* Problem requirements *
Show all lines of the listing that hold the word "replaced".

* Data under study *
▬▬▬▬▬▬

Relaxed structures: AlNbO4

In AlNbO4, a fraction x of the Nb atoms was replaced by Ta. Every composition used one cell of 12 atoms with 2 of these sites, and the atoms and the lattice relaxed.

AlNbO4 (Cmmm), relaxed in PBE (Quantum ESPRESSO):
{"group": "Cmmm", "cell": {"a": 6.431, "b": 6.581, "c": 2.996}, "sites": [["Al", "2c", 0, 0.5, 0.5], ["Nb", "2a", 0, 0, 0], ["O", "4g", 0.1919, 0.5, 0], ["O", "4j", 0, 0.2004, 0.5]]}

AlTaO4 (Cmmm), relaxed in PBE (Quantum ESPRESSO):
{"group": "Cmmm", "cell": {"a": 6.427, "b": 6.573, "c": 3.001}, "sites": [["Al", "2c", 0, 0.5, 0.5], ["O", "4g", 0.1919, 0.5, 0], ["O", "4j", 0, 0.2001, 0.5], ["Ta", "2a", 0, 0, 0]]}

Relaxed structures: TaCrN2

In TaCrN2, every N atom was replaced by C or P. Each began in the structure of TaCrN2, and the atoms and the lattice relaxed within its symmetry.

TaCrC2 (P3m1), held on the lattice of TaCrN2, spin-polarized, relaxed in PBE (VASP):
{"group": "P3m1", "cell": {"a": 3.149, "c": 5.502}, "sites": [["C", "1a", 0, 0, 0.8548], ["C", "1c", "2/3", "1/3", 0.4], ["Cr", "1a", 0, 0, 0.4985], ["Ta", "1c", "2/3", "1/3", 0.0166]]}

▬▬▬▬▬▬

* Task output *
In AlNbO4, a fraction x of the Nb atoms was replaced by Ta. Every composition used one cell of 12 atoms with 2 of these sites, and the atoms and the lattice relaxed.
In TaCrN2, every N atom was replaced by C or P. Each began in the structure of TaCrN2, and the atoms and the lattice relaxed within its symmetry.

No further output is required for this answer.